#### [Your assignment]
Output nothing but the lines from the line with "function 4.98 eV" through the end of the listing below, both ends included.

#### [Supplied entries]

------------------------

First-principles data

Compound	Space group	System	Theory	Remark	Work function [eV]	observed
NiSi2	-	(221) surface, fluorite structure, unreconstructed, terrace ending in a whole Si-Ni-Si layer, vicinal to (111), third lowest-energy edge termination in PBEsol at midway chemical potentials, whose least coordinated atom is Si with 4 neighbours, with 1 more Si atom per period than the crystal and its terraces would have	LDA on rescaled PBEsol geometries	not checked against measurements	5.01	-
NiAl	Pm-3m	(210) surface, outer planes as cut: Al/Ni/Al/Ni at depths of 0.0/0.6/1.3/1.9 Å	optB88-vdW//rev-vdW-DF2	not checked against measurements	4.48	NiAl (CsCl structure (B2), Pm-3m): work function 4.81 eV ((110) face, photoemission low-energy cutoff)
HfSi	Pnma	(001) surface, outer planes as cut: Si/Hf/Hf/Si at depths of 0.0/0.1/1.4/1.5 Å, axes: 6.9 × 3.8 × 5.2 Å	RPBE//rev-vdW-DF2	not checked against measurements	3.93	-
ScSi(021)	Cmcm, #63	outer planes as cut: Sc/Si/Si/Sc at depths of 0.0/1.1/1.6/2.8 Å, axes: 4.0 × 9.9 × 3.7 Å	rev-vdW-DF2	not checked against measurements	2.75	-
RuAl	Pm-3m, #221	(2 -1 1) facet, unreconstructed, vicinal to Al-ended (100), third lowest-energy edge termination in PBEsol at midway chemical potentials, whose least coordinated atom is Ru with 8 neighbours, with 1 fewer Al atom per period than the crystal and its terraces would have	LDA on rescaled PBEsol geometries	not checked against measurements	4.82	-
NbAl3(001)	I4/mmm, #139	outer planes as cut: Al2/AlNb/Al2/AlNb at depths of 0.0/2.2/4.3/6.5 Å, axes: 3.8 × 3.8 × 8.6 Å	optB88-vdW//rev-vdW-DF2	not checked against measurements	4.42	-
CuAl2(211)	I4/mcm, #140	outer planes as cut: Al/Al/Al/Cu at depths of 0.0/0.1/0.4/0.7 Å, axes: 6.0 × 6.0 × 4.9 Å	rev-vdW-DF2	not checked against measurements	4.41	-
Cu(111) with one in four surface atoms substituted by Ge	-	-	r2SCAN+rVV10	the added element's arrangement is assumed	4.84	-
Pd2Si(10-10)	P-62m, #189	outer planes as cut: Pd/Pd/Si/Pd at depths of 0.0/1.2/1.5/1.9 Å	r2SCAN+rVV10//rev-vdW-DF2	not checked against measurements	4.55	Pd2Si (P-62m): work function 5.1 eV (approximate mid-value of reported values)
CoSi2(113)	-	unreconstructed fluorite lattice, miscut from (111), terraces capped by a whole Si-Co-Si triple layer, second most favourable edge in PBEsol with chemical potentials halfway between their limits, 5-coordinate Si as the most undercoordinated atom, bulk stoichiometry preserved	RPBE on rescaled PBEsol geometries	not checked against measurements	4.77	-
bare (100) face of TiN	-	-	RPBE on r2SCAN+rVV10 geometries	-	2.63	-
two layers of pseudomorphic Ti on Ta(110)	-	-	RPBE	the added element's arrangement is assumed	3.97	-
PtAl2(111)	Fm-3m, #225	outer planes as cut: Pt/Al/Al/Pt at depths of 0.0/0.9/2.6/3.4 Å	rev-vdW-DF2	not checked against measurements	4.73	-
Be(0001)	P63/mmc, #194	17.8 Å thick slab, relaxed (1×1) surface, cleaved between atomic layers 1.78 Å apart	r²SCAN	-	5.37	Be (hcp, P63/mmc): work function 4.98 eV
Rh(111) under 1.5% of biaxial compression	-	-	r2SCAN+rVV10	the slab's magnetism may be an artefact	5.27	-
Pt_ML/Ir(111) (pseudomorphic)	-	-	PBEsol	the added element's arrangement is assumed	5.60	-
NbSi2(10-11)	P6422, #181	outer planes as cut: NbSi/Si/Si2/Si at depths of 0.0/0.5/1.2/1.8 Å	optB88-vdW//rev-vdW-DF2	not checked against measurements	4.24	NbSi2 (P6222): work function 4.34 eV
Cu_ML/Co(0001) (pseudomorphic)	-	-	r2SCAN+rVV10	the added element's arrangement is assumed	5.11	-
VAl3	I4/mmm	(101) surface, outer planes as cut: Al/V/Al/Al at depths of 0.0/0.9/1.7/2.6 Å, axes: 3.8 × 3.8 × 8.3 Å	r2SCAN+rVV10//rev-vdW-DF2	not checked against measurements	4.77	-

------------------------

#### [Response for this exercise]
Be(0001)	P63/mmc, #194	17.8 Å thick slab, relaxed (1×1) surface, cleaved between atomic layers 1.78 Å apart	r²SCAN	-	5.37	Be (hcp, P63/mmc): work function 4.98 eV
Rh(111) under 1.5% of biaxial compression	-	-	r2SCAN+rVV10	the slab's magnetism may be an artefact	5.27	-
Pt_ML/Ir(111) (pseudomorphic)	-	-	PBEsol	the added element's arrangement is assumed	5.60	-
NbSi2(10-11)	P6422, #181	outer planes as cut: NbSi/Si/Si2/Si at depths of 0.0/0.5/1.2/1.8 Å	optB88-vdW//rev-vdW-DF2	not checked against measurements	4.24	NbSi2 (P6222): work function 4.34 eV
Cu_ML/Co(0001) (pseudomorphic)	-	-	r2SCAN+rVV10	the added element's arrangement is assumed	5.11	-
VAl3	I4/mmm	(101) surface, outer planes as cut: Al/V/Al/Al at depths of 0.0/0.9/1.7/2.6 Å, axes: 3.8 × 3.8 × 8.3 Å	r2SCAN+rVV10//rev-vdW-DF2	not checked against measurements	4.77	-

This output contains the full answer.